Observability
Snakeway provides built‑in observability primitives intended for production deployments of a high‑performance edge proxy. The observability subsystem is designed to expose operational signals while keeping overhead predictable and minimal in the request hot path.
The system focuses on three goals:
- structured logs suitable for machine ingestion
- distributed tracing using OpenTelemetry
- a separation between control plane instrumentation and data plane execution
The implementation favors explicit initialization and deterministic startup ordering to avoid hidden runtime behavior.
Summary
The observability subsystem in Snakeway is intentionally minimal in the request hot path while still exposing the signals required to operate the proxy in production environments. Control plane components manage exporter lifecycles and asynchronous telemetry tasks, while data plane code emits structured events and tracing spans with minimal overhead.
Design Principles
Structured Logging
Snakeway uses the tracing ecosystem for structured logging. Logs are
emitted as JSON events with flattened fields to make ingestion by log
aggregation systems straightforward.
Logs are intended to represent operational state transitions such as:
- startup and shutdown events
- configuration reload activity
- certificate automation lifecycle
- device pipeline execution outcomes
- upstream proxy interactions
The logging system supports two output modes:
- standard output for container environments
- rolling file logs when
SNAKEWAY_LOG_DIRis configured
File logging uses a non‑blocking writer to ensure the request path is not affected by disk IO.
Distributed Tracing
Distributed tracing is implemented through OpenTelemetry and the
tracing-opentelemetry integration layer.
The OpenTelemetry pipeline is configured through the Snakeway runtime configuration and includes:
- OTLP exporter endpoint
- service metadata such as
service.nameandservice.version - sampling strategy
Tracing spans originate from the tracing instrumentation already used
for structured logging. The subscriber bridges these spans into the
OpenTelemetry exporter.
The exporter operates using a batch processor that runs on the control plane runtime. This avoids blocking request processing while traces are exported.
Runtime Metadata
Snakeway attaches resource metadata to every exported trace. The metadata follows OpenTelemetry semantic conventions and includes service attributes such as:
- service name
- service version
- instance identifier derived from the system hostname
This information allows telemetry backends to distinguish between instances in multi‑node deployments.
Sampling
The current implementation supports a parent‑based sampling model. The sampling decision propagates across nested spans so that trace hierarchies remain coherent.

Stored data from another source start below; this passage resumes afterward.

Simulation summary

* VHf2NbO8 [#35]: PET-OMat-S (machine-learned potential) compression modulus 201 GPa
* Li2CaMgP2O8 [#147]: SevenNet-0 (machine-learned potential) compression modulus 86 GPa
* ordered In0.5Ga0.5Sb [#156]: PBE+D3(BJ) compression modulus 44 GPa
* ordered In0.5Ga0.5N [#123], using the InScN2 cell parameters: DFT-PBEsol compression modulus 139 GPa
Calculated properties

Ge3Si3N8 (Pm), Sn substituting for Si (site 2 of 3), 1 in 6 by r2SCAN => calculated widest gap in the density of states around EF 3.278 eV, calculated occupied-unoccupied gap 3.278 eV
ordered In0.25Ga0.75S (P3m1), neutral oxygen interstitial, 32-atom cell by HSE06@PBE => calculated widest gap in the density of states around EF 2.148 eV, calculated occupied-unoccupied gap 2.148 eV
cubic O3SrTi (Pm-3m) by PBE => calculated widest gap in the density of states around EF 1.829 eV, calculated occupied-unoccupied gap 1.829 eV [measured: band gap = 3.25 eV (perovskite, ellipsometry)]
Mg2O7Zn5 (R3m) by HSE06+D3(BJ) => calculated widest gap in the density of states around EF 2.746 eV, calculated occupied-unoccupied gap 2.746 eV
GaP (R-3m), neutral interstitial gallium, 28-atom cell by mBJ => calculated widest gap in the density of states around EF 0.717 eV, calculated occupied-unoccupied gap 0.000 eV [measured: undoped GaP (sphalerite): band gap = 2.3 eV]
GaIn3S2Se2 (P3m1), lead dopant on an indium site (site 1 of 3), 16.7% Pb by r²SCAN+D3(BJ) => calculated widest gap in the density of states around EF 0.376 eV, calculated occupied-unoccupied gap 0.000 eV
Ge2Si (Imma) by PBEsol => calculated widest gap in the density of states around EF 0.349 eV, calculated occupied-unoccupied gap 0.349 eV
LiNaNbO6Ta (C2), neutral oxygen monovacancy (site 2 of 3), 30-atom cell by HSE06@PBE => calculated widest gap in the density of states around EF 3.554 eV, calculated occupied-unoccupied gap 2.188 eV
paratellurite (O2Te), neutral tellurium monovacancy, 24-atom cell by PBE => calculated widest gap in the density of states around EF 1.190 eV, calculated occupied-unoccupied gap 1.190 eV [measured: undoped O2Te (P41212): optical gap = 3.5 eV]
La2O9SiTi2 (C2/m), neutral oxygen monovacancy (site 1 of 7), 28-atom cell by PBE => calculated widest gap in the density of states around EF 1.441 eV, calculated occupied-unoccupied gap 1.180 eV
Sn3SiO8 (Cmmm) by PBEsol => calculated widest gap in the density of states around EF 1.214 eV, calculated occupied-unoccupied gap 1.214 eV
Rh2O3(II)-type In2O3 by r2SCAN => calculated widest gap in the density of states around EF 1.580 eV, calculated occupied-unoccupied gap 1.580 eV [measured: In2O3 (Ia-3): band gap = 2.72 eV (single crystal, indirect, optical absorption)]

* CrCoIr6 (space group P-6m2): r2SCAN meta-GGA incompressibility 311 GPa
* BaCoNpO₆ (space group #149): r2SCAN+U energy above hull (E_hull) 150 meV per atom, D_calc 6.42 g/cc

Computed values

* Co2Al5 (space group P63/mmc), +3% biaxial strain in the (0001) plane: PET-OMAD-S (machine-learned potential) strain energy E_s 18.44 meV atom⁻¹, average of the two in-plane principal stresses (tension taken as positive) 6.883 GPa
* trigonal AuSb₂GaTe₅ (space group P3̄m1), applied [0001]–[11̄00] shear of +1.5%: rVV10 mean nearest-neighbor separation 3.004 Å, shortest bond length from Te to its first coordination sphere 2.916 Å, maximum first-shell Te–neighbour separation r_max 3.238 Å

{"formula": "ordered K0.25Li1.75O", "sg": "P-43m, No. 215", "xc": "MACE-MPA-0 (machine-learned potential)", "highest Γ-point phonon frequency of the simulation cell [cm^-1]": 583.2}
{"formula": "As1 Ca1 Cd1 N1 Zn1", "sg": "P21/m, No. 11", "xc": "PET-MAD-S 1.6 (machine-learned potential)", "highest Γ-point phonon frequency of the simulation cell [cm^-1]": 602.6}
{"formula": "Fr2NiH2F2", "sg": "Fmmm", "xc": "PET-MAD-S 1.6 (machine-learned potential)", "remark": "doubtful: it relaxed to a cell whose proportions differ from the given one's by over 8%", "highest Γ-point phonon frequency of the simulation cell [cm^-1]": 1785, "E_mix (ref. Fr2NiH4 and Fr2NiF4, both I4/mmm) [meV/atom]": 8.383}
{"formula": "Ni4 Pd3 Pt1 Sn8", "sg": "I4mm, No. 107", "xc": "PET-OMat-S (machine-learned potential)", "highest Γ-point phonon frequency of the simulation cell [cm^-1]": 206.2}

Computed values

We ran LAK on r2SCAN geometries on an O atom (bonded to 2 In and 1 Ga at 1.82 to 2.14 Å) in InGaZnO4 in a low-density amorphous state at 5.24 g/cm³ (defect-free, quenched sample 3) (remark: such values missed their lab check; a learned potential made the glass) and found that its quadrupole coupling C_Q of ¹⁷O is 4.39 MHz.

Computed values

Formula  Case  Method  Remark  Result
a-SiO<sub>2</sub> (4.1 OH/nm²)  etch step (*O)3SiF + H2O(g) + H2O(g) → (*O)2SiF(OH) + *OH + H2O(g) (H2O breaking the Si-O back bond, with a second H2O as the proton's relay), at the Si that starts bonded to F at 1.58, O at 1.60, O at 1.61 and O at 1.63 Å, whose 1.61 Å bond breaks, 1.45 nm² cell  transition-state theory on HSE06-D3(BJ)//r2SCAN+rVV10 with a CCSD(T) cluster correction  r2SCAN+rVV10 missed its lab check on barriers; a higher saddle may lie on the way; one patch of a glass that a learned potential made; one site of one small amorphous model; other bonds change too; the reference surface relaxed to a lower form; the surface is metastable, as it has a lower form  log10 of the forward rate constant (s⁻¹) at 25 °C, starting from the adsorbed reactant -7.7; log10 of the forward rate constant (s⁻¹) at 250 °C, starting from the adsorbed reactant -0.4; log10 of the forward rate constant (s⁻¹) at 600 °C, starting from the adsorbed reactant 3.4
otherwise H-covered Si(001)-2×1  reaction SiH2Cl* + H* → SiH2* + HCl(g) (elimination from an adsorbed fragment; the group's Cl leaves with the other site's H, and its Si atom bonds to that site) at neighbouring atoms of two dimers in one row (Si-SiH2Cl and Si-H), 2.36 nm² cell  transition-state theory on ωB97M-V//r2SCAN+rVV10  not checked against measurements  log₁₀ of the first-order rate constant for crossing the barrier from the start of the path, in s⁻¹, at 400 °C -10.2; log₁₀ of the first-order rate constant for crossing the barrier from the start of the path, in s⁻¹, at 600 °C -4.8; log₁₀ of the first-order rate constant for crossing the barrier from the start of the path, in s⁻¹, at 800 °C -1.4; log₁₀ of the first-order rate constant for crossing the barrier from the start of the path, in s⁻¹, at 1000 °C 1.0
clean Si(001)-(2×1) surface  reaction GeH4(g) → GeH3* + H* (dissociative adsorption) at the two atoms of one dimer (bare Ge and bare Ge), 2.36 nm² cell  transition-state theory on HSE06-D3(BJ)//r2SCAN+rVV10  r2SCAN+rVV10 missed its lab check on barriers  base-10 logarithm of the rate constant (s⁻¹) at 800 °C, with the adsorbed state as the initial state 9.3; base-10 logarithm of the rate constant (s⁻¹) at 1000 °C, with the adsorbed state as the initial state 9.8
β-Si<sub>3</sub>N<sub>4</sub>(0001) bearing 6.0 NH<sub>2</sub> groups and 6.0 NH groups per nm²  reaction N-WCl4* + NH3 → N-WCl3(NH2)* + HCl (co-reactant's ligand exchange; following N-H* + WCl5 → N-WCl4* + HCl; the grafted W is bonded to one N of the surface; one surface proton has also moved), 1.50 nm² cell  transition-state theory on RPBE//r2SCAN+rVV10  r2SCAN+rVV10 missed its lab check on barriers; the products lie above the transition state  base-10 logarithm of the rate constant (s⁻¹) at 300 °C, with the adsorbed state as the initial state 3.6; base-10 logarithm of the rate constant (s⁻¹) at 400 °C, with the adsorbed state as the initial state 4.8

First-principles data

LDA run on orthorhombic OsFe3B8 (osmium iron boride) (No. 38) finished: ΔH_f = -0.33 eV per atom
MACE-MPA-0 (machine-learned potential) run on hexagonal CuTe (copper(II) telluride) (No. 194) finished: ΔH_f = -0.04 eV per atom; vs experiment: CuTe (Pmmn): formation enthalpy -23.6 kJ/mol (powder, 298 K, emf)
TPSS run on Al4B4N7As (Pm) (remark: doubtful: it includes the strain energy of another functional's geometry) finished: ΔH_f = -0.74 eV per atom
r²SCAN run on orthorhombic HfZr2NbO8 (hafnium zirconium niobium oxide) (No. 25) (remark: doubtful: it includes the strain energy of another functional's geometry) finished: ΔH_f = -3.42 eV per atom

| formula | symmetry | method | formation energy from the elements [eV/atom] |
|---|---|---|---|
| C12H14Br2SiZr | C2/c, monoclinic | r2SCAN+rVV10 | -0.24 |
| C15H9N3O2 | P-1, triclinic | r2SCAN+rVV10 | -0.13 |
| Rb2Mg3HgF12 | R-3m, rhombohedral | DFT-r2SCAN | -2.86 |
| Ca2MgCu | Cmcm | DFT-r2SCAN | -0.03 |
| KSr2BiF8 | I4/mmm, tetragonal | DFT-r2SCAN | -3.51 |
| LaCuPH | P4/nmm, tetragonal | DFT-r2SCAN | -0.97 |
| Sr2NiSn6 | P-3m1 | DFT-r2SCAN | -0.39 |
| TaVRh | P4mm, tetragonal | DFT-r2SCAN | -0.35 |
| Ca4Pt2N | I4/mmm, tetragonal | DFT-r2SCAN | -0.83 |
| Mn5Cr3O16 | Cm, monoclinic | r2SCAN+U | -1.85 |
| ordered Rb1.5K0.5Po | P-4m2, tetragonal | r2SCAN+rVV10 | -1.05 |
| C18H10Cl2O2 | P-1, triclinic | r2SCAN+rVV10 | -0.05 |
{"compound": "amorphous InGaZnO4 of low density (5.53 g/cm³)", "system": "O atom (neighbours Ga at 1.89 Å (which has 4 O), Zn at 1.99 Å (4 O), Ga at 2.10 Å (4 O), In at 2.25 Å (5 O); 2.25 Å from the defect) at an O vacancy (charge +1; the missing O was bonded to 1 In, 1 Ga and 2 Zn; nearest metals Ga at 1.8 Å, Zn at 2.0 Å, In at 2.3 Å, Zn at 2.6 Å and Ga at 3.5 Å)", "method": "r2SCAN", "remark": "a learned potential made the glass; this form is never the stable one in HSE06", "l = 0 component of the spin population in the atom's PAW augmentation sphere [electrons]": 0.007, "spin-up minus spin-down p occupancy of the atom's PAW sphere [electrons]": 0.039}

DFT results

AgAcOS (P4/nmm); r2SCAN meta-GGA; mean Bader basin volume (Ag) 18.9 Å³; mean Bader basin volume (Ac) 22.6 Å³; mean Bader basin volume (O) 13.9 Å³; mean Bader basin volume (S) 25.0 Å³
SnTiCs2O4 (Pmmn); r2SCAN meta-GGA; mean Bader basin volume (Cs) 34.0 Å³; mean Bader basin volume (Ti) 8.4 Å³; mean Bader basin volume (Sn) 24.7 Å³; mean Bader basin volume (O) 17.5 Å³
ordered W0.5Mo0.5Rh2 (C2/m); r2SCAN meta-GGA; mean Bader basin volume (W) 13.6 Å³; mean Bader basin volume (Mo) 12.9 Å³; mean Bader basin volume (Rh) 14.8 Å³
CuFeN6OC5 (I4mm); r2SCAN meta-GGA; mean Bader basin volume (Cu) 9.7 Å³; mean Bader basin volume (Fe) 7.5 Å³; mean Bader basin volume (C) 10.8 Å³; mean Bader basin volume (O) 15.7 Å³; mean Bader basin volume (N) 18.5 Å³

monoclinic Zr2Hf2S3O3 (Cm) / DFT (r2SCAN) (remark: doubtful: the cell and its end members may not have kept one structure) / excess enthalpy over a mechanical mixture of C2/m HfZrS3 and C2/m HfZrO3: 60.27 meV per atom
Calculated properties

Crystal	Symmetry	System	Theory	Remark	Result
BaSrCuAs2	#36	shear strain of +3% between the [001] and [010] directions	BEEF-vdW	doubtful: it relaxed to a cell whose proportions differ from the given one's by over 8%	density of states within about 0.2 eV of the Fermi level 0.666 states/eV per atom; energy relative to the unstrained cell 1.371 meV/atom; shear stress 0.483 GPa
Cd2MnI5Cl	#8	uniaxial [100] strain of +1.5%	r²SCAN+rVV10	-	largest spin moment on one atom 4.530 μB; energy relative to the unstrained cell 0.928 meV/atom; uniaxial stress, positive in tension 0.578 GPa
ordered AlP0.2As0.2Sb0.6	#44	-	r²SCAN	-	mean electron effective mass 0.41 electron masses
Zr2TiNb6	#69	-	rev-vdW-DF2	-	density of states within about 0.4 eV of the Fermi level 1.435 states/eV per atom
RuRh4Ti5	#123	-	SevenNet-0 (machine-learned potential)	doubtful: it relaxed to a cell whose proportions differ from the given one's by over 8%	shear modulus (Hill average) 19.82 GPa; Young's modulus (Hill average) 57.39 GPa; elastic constant C11 200.6 GPa; elastic constant C12 173.8 GPa; elastic constant C13 178.5 GPa; elastic constant C33 183.2 GPa
Mg4LaCd	#123	-	PET-OMAD-S (machine-learned potential)	-	lowest optical phonon at the zone centre (negative if imaginary) 64.83 cm⁻¹
HfNi2Si3	#115	-	GGA-PBEsol	-	lowest optical phonon at the zone centre (negative if imaginary) 116.7 cm⁻¹
In4TeN3	#221	-	WC	-	density of states within about 0.4 eV of the Fermi level 0.144 states/eV per atom
In6GaP4As3	#160	-	HSE	-	computed smallest direct gap 0.802 eV
K2BiO3F	#107	fixed K2NbO3F cell	HSE	-	computed smallest direct gap 2.119 eV
tetragonal zircon BiVO4	-	(001) biaxial strain, ε = -1.6%	HISS	-	computed band gap 4.04 eV
Sc3Ru2Ni	#65	-	GGA-PBEsol	-	resistivity at 300 K 6.5 μΩ cm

First-principles data

Crystal; Symmetry; System; Functional; Remark; Result
orthorhombic Nb2V3Ru3; Cmmm; -; r2SCAN meta-GGA; -; density of states within about 0.2 eV of the Fermi energy 0.783 states/eV per atom
tetragonal TiCo4Ge3; I4/mmm; at 9 GPa; r2SCAN meta-GGA; doubtful; cell volume per atom 11.7 Å3/atom
CO2; Pbcn; at 1 GPa; vdW-DF2; -; CBM effective mass 0.72 m0
rhombohedral TiBi2AlO6; R3; -; MACE-MPA-0 (machine-learned potential); -; "elastic stiffness coefficient c44 40.04 GPa; polycrystalline Poisson's ratio ν (Hill average) 0.334; longitudinal sound velocity v_l (polycrystalline) 4.589 km s⁻¹; polycrystalline transverse sound velocity 2.292 km s⁻¹; elastic-constant Debye temperature T_D 333.9 K"
hexagonal Fe4SnC2Se; P-6m2; -; PBEsol+SOC; -; net magnetic moment μ 0.58 μB/atom
Pb4Bi4Se5Te5; Pm; +1.6% biaxial strain in the (001) plane; r²SCAN+rVV10; -; "ΔE vs. the undeformed cell 3.510 meV per atom; ⟨σ_∥⟩ (tension positive) 1.102 GPa"
tetragonal Ti2NiLi5; I4/mmm; -; AM05; -; density of states within about 0.2 eV of the Fermi energy 0.759 states/eV per atom
hematophanite (Pb4Fe3O8Cl); -; at 12 GPa; HSE06 hybrid DFT; -; net magnetic moment μ 0.69 μB/atom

Simulation summary

| crystal | space group | case | theory | remark | result |
|---|---|---|---|---|---|
| HfScAg8 | P4/m, no. 83 | - | OFR2 | - | formation energy per atom -0.12 eV per atom |
| AlIn3P3Sb | Pm, no. 6 | - | PBEsol | - | calculated minimum direct band gap 0.209 eV |
| Bi2Sb4O8S | P-1 | - | PBEsol | - | ε_s 36.8 |
| beta-MoGe2 | I4/mmm, no. 139 | uniaxial strain ∥ [100]: -3.6%, transverse dimensions constant | MS-PBEl | - | DOS within ~0.2 eV of E_F 0.214 states/eV per atom; mean Fermi velocity ⟨v_F⟩ 4.132 10⁵ m/s; E_strained − E_unstrained 20.59 meV per atom; uniaxial tensile stress (negative in compression) -12.19 GPa |
| FeSi-type PtAl | - | uniaxially strained by +3.6% along [111] | HSE06 | - | DOS within ~0.2 eV of E_F 0.159 states/eV per atom; E_strained − E_unstrained 12.16 meV per atom; uniaxial tensile stress (negative in compression) 7.375 GPa |
| MgCdZn2Te4 | R3m, no. 160 | - | r2SCAN | - | electron effective mass m* 0.12 m0 |
| AgGaI4 | I-4, no. 82 | - | r2SCAN | without LO-TO splitting | highest Γ-point phonon frequency 213 cm^-1 |
| MgInBr3 | Pm-3m, no. 221 | - | PBEsol | - | ε_∞ (isotropic average) 4.699; direction-averaged n(0) 2.168; signed birefringence (n_ε − n_ω) 0.000 |
| LaLuV2O8 | I-4m2, no. 119 | in the unit cell of LuInV2O8 | PBEsol | without LO-TO splitting | highest Γ-point phonon frequency 986 cm^-1 |
| LiVS3 | Cm, no. 8 | - | PBEsol | - | electron effective mass m* 1.51 m0 |
| PtAg3 | Pm-3m, no. 221 | uniaxially strained by +3% along [111] | HSEsol | doubtful | mean Fermi velocity ⟨v_F⟩ 10.92 10⁵ m/s |
| Ag5Al | P4/mmm, no. 123 | uniaxially strained by +1.5% along [100] | HSE06 | - | lowest ω_opt(Γ) (< 0 if imaginary) 57.04 cm^-1 |
| NiCo3 | Pmmm | - | EAM (force field) | - | lowest ω_opt(Γ) (< 0 if imaginary) 127.5 cm^-1 |
| WCuAl2 | I4/mmm, no. 139 | - | HSE06 | - | average volume per atom 14.3 Å^3/atom |
| PdCuIn4 | I422, no. 97 | - | PET-OMat-S (machine-learned potential) | - | lowest ω_opt(Γ) (< 0 if imaginary) 62.53 cm^-1 |
| Fr2KYI6 | Fm-3m | - | r2SCAN+SOC | - | calculated VBM–CBM gap 3.52 eV |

[r2SCAN] NASICON-type MgTi4(PO4)6: root-mean-square displacement of Mg along one axis at 0 K = 0.057 angstrom, root-mean-square displacement of Ti along one axis at 0 K = 0.038 angstrom, root-mean-square displacement of P along one axis at 0 K = 0.039 angstrom, root-mean-square displacement of O along one axis at 0 K = 0.059 angstrom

DFT results

Compound & Case & Theory & Remark & Result \\
\hline
CH$_3$OH* → CH$_3$O* + H* on ethylbenzene-precovered Ru(0001) (1.3 molecules/nm²) & 1.59 nm² cell, PhEt: ethylbenzene & optB88-vdW//rev-vdW-DF2 & the same calculation in rev-vdW-DF2 missed its lab check on clean surfaces' barriers & intrinsic activation energy of the surface step, from the adsorbed reactant 0.57 eV; E$_{TS}$ − E(separately adsorbed products) 1.18 eV \\
decomposition of surface-bound MoOF to surface-bound MoF and oxygen adatom on Mo(321) & - & rev-vdW-DF2 & this method missed its lab check & intrinsic activation energy of the surface step, from the adsorbed reactant 0.57 eV \\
Calculated properties

ordered Ba₀.₅Ca₀.₅F₂ (Cmc2₁) by HSE06 => calculated bandgap 8.47 eV
LaO2 (Fm-3m) by AM05 (remark: doubtful: it includes the strain energy of another functional's geometry) => E − E(Immm) 235.1 meV per atom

Formula & Symmetry & Case & Functional & Result & experiment \\
\hline
K4V7SbO20 & Pm & - & r2SCAN+U & ρ 3.37 g/cm³; decomposition energy (negative if stable) 56 meV per atom & - \\
LiCuFeF6 & P42nm & - & r2SCAN & cell volume per atom 11.0 Å³/atom & - \\
LiClO2 & P42/ncm & - & r2SCAN & net spin moment 0.00 μB/atom & - \\
AlS & R3m, no. 160 & - & r2SCAN+rVV10 & ΔE$_{f}$ -1.01 eV/atom & - \\
GdCl3 & R-3c & - & r2SCAN & bulk modulus B 16 GPa & - \\
LiYTiO$_{4}$ & Pbcm, no. 57 & - & r2SCAN & ΔE$_{f}$ -3.33 eV/atom & - \\
TaRuP & Pnma, no. 62 & treated as non-magnetic & r2SCAN & modulus of rigidity 126 GPa; elastic modulus 330 GPa & - \\
tetragonal K$_{2}$ReCl$_{6}$ & P4/mnc, no. 128 & - & r2SCAN+rVV10 & cell volume per atom 25.6 Å³/atom & K2ReCl6 (Fm-3m): volume 26.64 Å³/atom (diffraction) \\
K2PtS2 & Immm & - & G₀W₀@r2SCAN (with r2SCAN's spin-orbit coupling added) & theoretical difference between the direct and fundamental band gaps (G0W0+SOC) 0.56 eV & - \\
Hf3TaON5 & P1 & - & HSE06 & theoretical energy gap 3.43 eV & - \\
GdZn$_{3}$ & Pm$\bar{3}$m, no. 221 & - & r2SCAN & ρ 7.56 g/cm³; decomposition energy (negative if stable) 182 meV per atom; cohesion energy 2.30 eV/atom; total density of states (TDOS) at E$_{F}$ 0.74 per eV per atom & - \\
PbZrF$_{6}$ & Cmme, no. 67 & - & PBE0 & theoretical smallest direct band-gap energy E$_{g}$,dir 7.23 eV; theoretical band gap in the presence of spin-orbit coupling 6.70 eV; ρ 5.99 g/cm³; decomposition energy (negative if stable) -17 meV per atom & density 5.9 g/cm³ \\
Rb$_{3}$AuC$_{4}$ & R$\bar{3}$m, no. 166 & - & an optimally tuned hybrid (PBE-based, with a spin-orbit correction) & min. direct gap minus E$_{g}$ (optimally tuned hybrid DFT) 0.05 eV & - \\
Ra$_{2}$SrWO$_{6}$ & I4/m, no. 87 & - & r2SCAN & cell volume per atom 16.4 Å³/atom & - \\
Ba$_{2}$LaBiO$_{6}$ & C2/m, no. 12 & - & r2SCAN & net spin moment 0.00 μB/atom & - \\
RbAlTe2 & C2/c & - & PBE & net spin moment 0.00 μB/atom & - \\
GeSb$_{3}$AsTe$_{4}$ & P3m1, no. 156 & - & r2SCAN+rVV10 & net spin moment 0.00 μB/atom & - \\
LiCl & P6$_{3}$/mmc, no. 194 & - & PBE & ΔE$_{f}$ -1.86 eV/atom & LiCl (phase not stated): formation enthalpy -409 kJ/mol, or -2.12 eV/atom (standard enthalpy) \\
Ca$_{3}$Cu$_{3}$ZnAl & Cmc2$_{1}$, no. 36 & - & r2SCAN & ρ 4.03 g/cm³; cohesion energy 3.05 eV/atom; total density of states (TDOS) at E$_{F}$ 0.561 per eV per atom & - \\
C11b FeAl$_{2}$ & - & - & r2SCAN & ρ 4.81 g/cm³; cohesion energy 4.21 eV/atom; total density of states (TDOS) at E$_{F}$ 0.01 per eV per atom & - \\
La$_{2}$Pt$_{2}$Sb & C2/c, no. 15 & - & r2SCAN & ΔE$_{f}$ -1.20 eV/atom & - \\
Ni$_{9}$O$_{10}$ & C2/m, no. 12 & - & r2SCAN+U & cell volume per atom 9.4 Å³/atom & - \\
K$_{2}$TiS$_{3}$ & C2/c, no. 15 & - & HSE06 & theoretical smallest direct band-gap energy E$_{g}$,dir 2.18 eV & - \\
RbIO3 & R3m & - & r2SCAN & ΔE$_{f}$ -1.01 eV/atom & - \\
Fe$_{2}$Co & P$\bar{3}$m1, no. 164 & - & r2SCAN & ΔE$_{f}$ -0.16 eV/atom & - \\
Mn2FeNbO6 & R3 & - & r2SCAN & ΔE$_{f}$ -2.25 eV/atom & - \\
Li2SrAs2 & C2/m & - & HSEsol & net spin moment 0.00 μB/atom & - \\
CaAuF$_{7}$ & P$\bar{1}$, no. 2 & - & HSE06 & theoretical energy gap 3.95 eV & - \\
Mn4NCl5 & I-4 & - & r2SCAN+U & net spin moment 0.00 μB/atom & - \\
Ba2VO4 & I4/mmm & - & PBE+U & ρ 5.96 g/cm³ & - \\
Ni$_{3}$TeO$_{6}$ & R$\bar{3}$, no. 148 & - & r2SCAN+U & net spin moment 0.00 μB/atom & - \\
AgBr2 & C2/c & - & HSEsol & theoretical energy gap 0.56 eV & - \\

First-principles data

Crystal, Symmetry, System, Theory, Remark, Result
K2HfHF5, "Amm2, no. 38", -, SevenNet-l3i5 (machine-learned potential), -, bulk modulus 47 GPa
Li2UN2, "P-3m1, no. 164", -, LDA, -, net moment 0.3 μB/atom
Heusler TaCo2Al, -, "sodium-for-tantalum substitution, sublattice concentration 1/8", PBEsol+DMFT, -, largest lasting moment of a d shell in the paramagnet 0.500 μB; largest instantaneous moment of a d shell 1.461 μB
Fe2Pd8Ag(100), "C2/m, no. 12", t_film = 19.8 Å, r2SCAN, -, net moment 0.8 μB/atom
CuBiO2, C2/m, -, PBEsol, -, bulk modulus 63 GPa
InAlP2, Cm, "neutral P-on-In antisite (site 1 of 3), 36-atom cell, from the pure elements", PET-MAD-S 1.6 (machine-learned potential), -, defect formation energy 2.2 eV
ilmenite-type sodium manganese trichloride, -, -, r2SCAN+rVV10, doubtful, hole mass (harmonic mean over directions) 4.114 m_e
TiN (titanium(III) nitride), "Pm-3m, no. 221", -, PBEsol+DMFT, -, largest lasting moment of a d shell in the paramagnet 0.131 μB; largest instantaneous moment of a d shell 1.437 μB; mass enhancement of the quasiparticles 1.139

Additional sampling strategies may be introduced later, but the default configuration ensures that traces remain complete once a root span has been sampled.
Request Instrumentation
Request processing is instrumented through spans created within the Pingora gateway implementation. A typical trace hierarchy represents the full request lifecycle:
- request span
- routing span
- device pipeline spans
- upstream proxy span
The device pipeline model allows individual devices to emit spans describing enrichment, filtering, or policy evaluation performed on the request.
Shutdown Behavior
The OpenTelemetry tracer provider is stored globally so that the exporter can flush pending spans during shutdown. This ensures that traces generated during the final moments of process execution are not lost.
Graceful shutdown hooks trigger exporter shutdown before the process exits.